Suppose $I\oplus K$ is a free module, then "$KI\subseteq K\cap I$"

I have been staring at this proof in the Proceedings of the AMS, and I don't follow the author's logic.

Here's the setup:

$I$ is an ideal in a ring $R$, and it is projective as a right $R$ module. Therefore it is a summand in a free right $R$ module, $F=I\oplus K$.

Now, the line of reasoning continues (verbatim except for symbol changes):

Suppose $K\neq 0$. Since $F$ is isomorphic to a direct sum of copies of $R$, it has canonical multiplication. Let $\operatorname{Ann}_F(I)$ be the annihilator of $I$ in $F$. Then $KI\subseteq K\cap I=0$, so $\operatorname{Ann}_F(I)\neq 0$.
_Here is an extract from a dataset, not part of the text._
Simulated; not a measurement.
{"formula": "Ag6IrF12", "space_group": "R-3", "property": "phonon spectrum", "method": {"name": "harmonic phonons by finite displacements in r²SCAN", "program": "The DFT code for the forces and phonopy 4.13 for the interpolation, with our own scripts for the force constants and sums", "known_error": "In our tests on crystals that r²SCAN makes magnetic metals, the highest optical frequency at Γ, without any longitudinal shift, was typically 4% from the measured one and at worst 19% (12 crystals), but it gave a stable ferromagnet (hcp Co) a large imaginary mode in two programs."}, "notes": ["The force constants are from frozen waves at 4 distinct wavevectors, on a superlattice that is at least 13 Å across. The softest waves were calculated again with more k-points.", "The electrons are smeared by 0.15 eV, which weakens any anomaly that comes from the Fermi surface.", "The sums over the modes are given whether or not the crystal survives to each temperature, and leave out anharmonicity, thermal expansion, the electrons' part and the spins' part.", "The k-points can move a metal's low modes far: in our tests a denser mesh raised one by half in one metal, and made a large imaginary one real in another.", "The spectrum is that of this magnetic state, and weak moments that the real metal lacks could hide an instability.", "An instability that the Fermi surface causes between the calculated wavevectors could be missed, as could a weak one to a uniform strain.", "The Debye temperature is that of a Debye spectrum with the same mean frequency, and can lie far from the usual one, which rests on the sound waves.", "The dispersion's lines are in the reciprocal axes of the conventional cell, and run from Γ up to the wave that doubles the primitive cell. A point with * is interpolated, which is least sure for the lowest branches, and can make a real mode imaginary.", "Wavevectors q are in the reciprocal axes of the conventional cell. After ≡ comes the shortest equivalent one.", "The values leave out spin–orbit coupling.", "The remaining notes are on the crystal's structure and ground state.", "Without a U, r²SCAN can turn an insulating oxide or halide with moments into a metal.", "The magnetic orders were compared without spin–orbit coupling, which is strong on Ir, and can change which is lowest.", "r²SCAN can give a metal moments that are too large, or that the real one lacks, and can choose the wrong order."], "caution": "Some of these results are doubtful; see the notes after them.", "structure": {"cell": {"a": 10.037, "c": 9.741}, "sites": [["Ag", "18f", 0.0386, 0.2497, 0.6487], ["Ir", "3a", 0, 0, 0], ["F", "18f", 0.0197, 0.2273, 0.395], ["F", "18f", 0.0559, 0.1841, 0.8932]], "relaxed_in": "r²SCAN", "starting_structure": "a calculated one from the Open Quantum Materials Database"}, "values": {"has_imaginary_modes": false, "highest_frequency_cm-1": 554, "optical_frequencies_at_gamma_cm-1": [53, 53, 55, 55, 62, 62, 64, 64, 66, 76, 76, 76, 85, 94, 94, 101, 109, 112, 112, 127, 127, 135, 138, 138, 160, 160, 171, 190, 199, 200, 200, 209, 209, 223, 223, 226, 226, 242, 242, 250, 276, 283, 283, 306, 306, 338, 338, 378, 381, 381, 515, 536, 540, 540], "frequencies_at_zone_boundary_cm-1": {"q = (1/2, 0, 1/2)": [27, 35, 35, 43, 48, 54, 59, 62, 62, 64, 68, 72, 74, 76, 80, 82, 86, 98, 103, 106, 113, 114, 125, 127, 135, 145, 150, 154, 165, 165, 184, 195, 197, 205, 212, 213, 213, 219, 221, 226, 238, 245, 253, 271, 284, 285, 293, 308, 350, 358, 362, 368, 419, 513, 537, 540, 553], "q = (0, 1/2, 1)": [32, 36, 37, 42, 45, 48, 53, 56, 62, 65, 72, 73, 78, 81, 84, 85, 94, 96, 99, 106, 109, 119, 129, 131, 142, 142, 153, 155, 159, 160, 184, 195, 200, 205, 207, 212, 214, 217, 221, 226, 231, 244, 255, 273, 284, 286, 303, 308, 348, 364, 364, 374, 422, 510, 538, 553, 554], "q = (0, 0, 3/2) ≡ (0, 1, 1/2)": [36, 36, 42, 44, 50, 50, 55, 55, 61, 61, 65, 65, 70, 70, 70, 99, 103, 103, 103, 103, 103, 129, 131, 131, 145, 146, 146, 157, 160, 160, 192, 192, 195, 202, 202, 210, 218, 218, 220, 220, 224, 243, 254, 282, 283, 283, 316, 316, 345, 345, 380, 404, 404, 506, 553, 553, 553]}, "dispersion_cm-1": {"(ζ, 0, 0)": {"ζ = 0": [0, 0, 0, 53, 53, 55, 55, 62, 62, 64, 64, 66, 76, 76, 76, 85, 94, 94, 101, 109, 112, 112, 127, 127, 135, 138, 138, 160, 160, 171, 190, 199, 200, 200, 209, 209, 223, 223, 226, 226, 242, 242, 250, 276, 283, 283, 306, 306, 338, 338, 378, 381, 381, 515, 536, 540, 540], "ζ = 3/4*": [32, 34, 35, 39, 47, 52, 54, 57, 62, 66, 69, 73, 75, 80, 80, 90, 96, 96, 100, 102, 111, 122, 128, 130, 142, 145, 150, 156, 158, 160, 188, 192, 202, 204, 206, 210, 216, 218, 219, 221, 234, 244, 254, 276, 283, 283, 305, 312, 347, 350, 376, 386, 411, 508, 545, 549, 554], "ζ = 3/2": [32, 36, 37, 42, 45, 48, 53, 56, 62, 65, 72, 73, 78, 81, 84, 85, 94, 96, 99, 106, 109, 119, 129, 131, 142, 142, 153, 155, 159, 160, 184, 195, 200, 205, 207, 212, 214, 217, 221, 226, 231, 244, 255, 273, 284, 286, 303, 308, 348, 364, 364, 374, 422, 510, 538, 553, 554]}, "(ζ, ζ, 0)": {"ζ = 0": [0, 0, 0, 53, 53, 55, 55, 62, 62, 64, 64, 66, 76, 76, 76, 85, 94, 94, 101, 109, 112, 112, 127, 127, 135, 138, 138, 160, 160, 171, 190, 199, 200, 200, 209, 209, 223, 223, 226, 226, 242, 242, 250, 276, 283, 283, 306, 306, 338, 338, 378, 381, 381, 515, 536, 540, 540], "ζ = 1/3*": [26, 28, 39, 41, 46, 53, 54, 60, 62, 67, 67, 74, 75, 77, 80, 85, 94, 95, 99, 103, 111, 123, 127, 129, 139, 140, 148, 158, 161, 165, 189, 193, 199, 204, 209, 212, 215, 216, 222, 226, 235, 244, 254, 274, 283, 284, 299, 307, 355, 359, 364, 374, 412, 510, 539, 550, 551], "ζ = 1/2": [32, 36, 37, 42, 45, 48, 53, 56, 62, 65, 72, 73, 78, 81, 84, 85, 94, 96, 99, 106, 109, 119, 129, 131, 142, 142, 153, 155, 159, 160, 184, 195, 200, 205, 207, 212, 214, 217, 221, 226, 231, 244, 255, 273, 284, 286, 303, 308, 348, 364, 364, 374, 422, 510, 538, 553, 554]}, "(0, 0, ζ)": {"ζ = 0": [0, 0, 0, 53, 53, 55, 55, 62, 62, 64, 64, 66, 76, 76, 76, 85, 94, 94, 101, 109, 112, 112, 127, 127, 135, 138, 138, 160, 160, 171, 190, 199, 200, 200, 209, 209, 223, 223, 226, 226, 242, 242, 250, 276, 283, 283, 306, 306, 338, 338, 378, 381, 381, 515, 536, 540, 540], "ζ = 3/4*": [26, 26, 43, 47, 49, 49, 53, 53, 59, 66, 66, 72, 79, 81, 81, 90, 95, 99, 99, 107, 107, 120, 126, 126, 143, 143, 149, 156, 158, 158, 186, 198, 198, 205, 209, 209, 218, 218, 220, 220, 237, 244, 251, 278, 282, 282, 311, 311, 342, 342, 380, 397, 397, 510, 543, 549, 549], "ζ = 3/2": [36, 36, 42, 44, 50, 50, 55, 55, 61, 61, 65, 65, 70, 70, 70, 99, 103, 103, 103, 103, 103, 129, 131, 131, 145, 146, 146, 157, 160, 160, 192, 192, 195, 202, 202, 210, 218, 218, 220, 220, 224, 243, 254, 282, 283, 283, 316, 316, 345, 345, 380, 404, 404, 506, 553, 553, 553]}}, "density_of_states": {"bin_width_cm-1": 40, "percent_of_modes": [5, 20, 13, 12, 7, 15, 5, 7, 3, 4, 2, 0, 2, 5]}, "mean_frequency_cm-1": 193, "mean_frequency_by_element_cm-1": {"Ag": 101, "Ir": 185, "F": 240}, "debye_temperature_of_the_mean_frequency_K": 370, "widest_gap_cm-1": 84, "branch_groups": [{"branches": 30, "range_cm-1": [0, 171], "kinetic_energy_percent": {"Ag": 54, "F": 39}}, {"branches": 13, "range_cm-1": [184, 255], "kinetic_energy_percent": {"F": 95}}, {"branches": 3, "range_cm-1": [271, 286], "kinetic_energy_percent": {"F": 81}}, {"branches": 2, "range_cm-1": [293, 316], "kinetic_energy_percent": {"F": 79, "Ag": 21}}, {"branches": 5, "range_cm-1": [338, 422], "kinetic_energy_percent": {"F": 90, "Ag": 10}}, {"branches": 1, "range_cm-1": [506, 515], "kinetic_energy_percent": {"F": 99}}, {"branches": 3, "range_cm-1": [536, 554], "kinetic_energy_percent": {"F": 82, "Ir": 18}}], "zero_point_energy_meV_per_atom": 35.9, "vibrational_free_energy_meV_per_atom": {"50 K": 35, "100 K": 30, "200 K": 9, "298 K": -22, "600 K": -159, "1000 K": -399}, "vibrational_entropy_J_per_K_mol_atoms": {"50 K": 5.5, "100 K": 13.5, "200 K": 25.9, "298 K": 34.6, "600 K": 51.1, "1000 K": 63.7}, "isochoric_heat_capacity_J_per_K_mol_atoms": {"50 K": 8.3, "100 K": 14.9, "200 K": 20.6, "298 K": 22.6, "600 K": 24.3, "1000 K": 24.7}, "isochoric_specific_heat_at_298_K_J_per_g_K": 0.403, "mean_on_site_force_constant_N_per_m": {"Ag": 97, "Ir": 794, "F": 84}, "rms_displacement_along_one_axis_at_298_K_Å": {"Ag": 0.141, "Ir": 0.115, "F": 0.17}, "rms_displacement_along_one_axis_at_0_K_Å": {"Ag": 0.047, "Ir": 0.035, "F": 0.075}, "rms_displacement_by_axis_at_298_K_Å": {"Ag": {"c": 0.14, "perpendicular to c": 0.142}, "Ir": {"c": 0.114, "perpendicular to c": 0.116}, "F": {"c": 0.17, "perpendicular to c": 0.171}}}, "ground_state": {"method": "r²SCAN", "program": "dft", "energy_above_hull_meV_per_atom": 0, "magnetic_order": "ferromagnetic", "kind_of_order_is_decided_in_this_method": false}, "notes_on_the_results": {"notes": ["The zone's boundary is listed only where a wave doubles the cell. The softest mode there has 54% of its kinetic energy on Ag, 24% on Ir and 22% on F, and moves the atoms mostly perpendicular to c.", "It's calculated as a metal, without LO–TO splitting, so if the real crystal has a gap, the top of each band of modes may be too low.", "The forces are those of its calculated ferromagnetic order at 0 K.", "The remaining notes are on the crystal's structure and ground state.", "The magnetic order is undecided, since the lowest states are too close to rank with confidence.", "The Ir ions lie on a symmetry axis and, by a rough count from the net moment, may have their d level partly filled, and no run started from a Jahn–Teller distortion that alternates from ion to ion. So r²SCAN could have missed a gap that needs such a distortion, or an order of the orbitals or charges.", "Spin–orbit coupling takes the ground state's largest spin moment from 0.50 to 0.25 μB."]}, "run_times": {"this_property": ["r²SCAN single point, 153 runs (spin-polarised): from 18 s (19 atoms, 160 k-points) to 44 min (38 atoms, 216 k-points) on 16 vCPUs (Intel Xeon), summing to 21 h.", "phonopy, phonon spectrum and thermal properties from given force constants (19 atoms): 1 s on 4 vCPUs (AMD EPYC).", "phonopy, phonon density of states from given force constants (19 atoms): 1 s on 4 vCPUs (AMD EPYC).", "phonopy, phonon dispersion from given force constants (19 atoms): 1 s on 4 vCPUs (AMD EPYC).", "Together these used 336 vCPU-hours."]}}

Now if $K$ was a right ideal of $R$, then $KI\subseteq K\cap I$ would be easy to understand. The only set $K$ and $I$ are comparable in $F$, so $(I\oplus 0)\cap( 0\oplus K)=0\oplus 0$ in the direct sum. But the left side is apparently multiplying $K$ through the $F$ module action, so that we're actually talking about $(0\oplus K)I$. Why would one say that's a subset of $I\oplus 0$?

Sure, every element of $(0\oplus K)I$, when expressed as a tuple in $F$ has entries in $I$, but as far as I can see, that doesn't mean anything about its membership in $I\oplus 0$.

I should also say that the ring $R$ is right self-injective and the ideal $I$ has zero left annihilator in $R$, but I'm not sure that it makes a difference. The author appeals to neither property in the line of thought above. In fact, that $I$ has zero left annihilator immediately allows you to say that $Ann_F(I)=0$, but since the whole point of this is to derive a contradiction, I need to see if there's any merit in what the author has claimed.

I haven't managed to cook up a counterexample yet, mostly because I have a hard time realizing projective ideals as summands in free modules. Am I missing some observation or is my doubt justified? I have a sneaking suspicion that a cognitive error occurred on the author's part.

Solution 1:

I think your doubt is justified.

Here’s a very simple example (where the ring is right self-injective and the ideal $I$ has zero left annihilator in $R$).

Let $R=k$, a field, and let $I=k$.

$I$ can be regarded as the (right $k$-module) summand of $F=k\oplus k$ spanned by $(1,1)$, with complement $K$ spanned by $(0,1)$.

Then the annihilator of $I$ in $F$ with the “canonical multiplication” (which I presume means coordinate-wise) is zero.

Of course, in this example you could make a different choice of the embedding of $I$ into $F$ so that it had non-zero annihilator. But the “canonical” multiplication, and hence the annihilator, depend on the choices you make.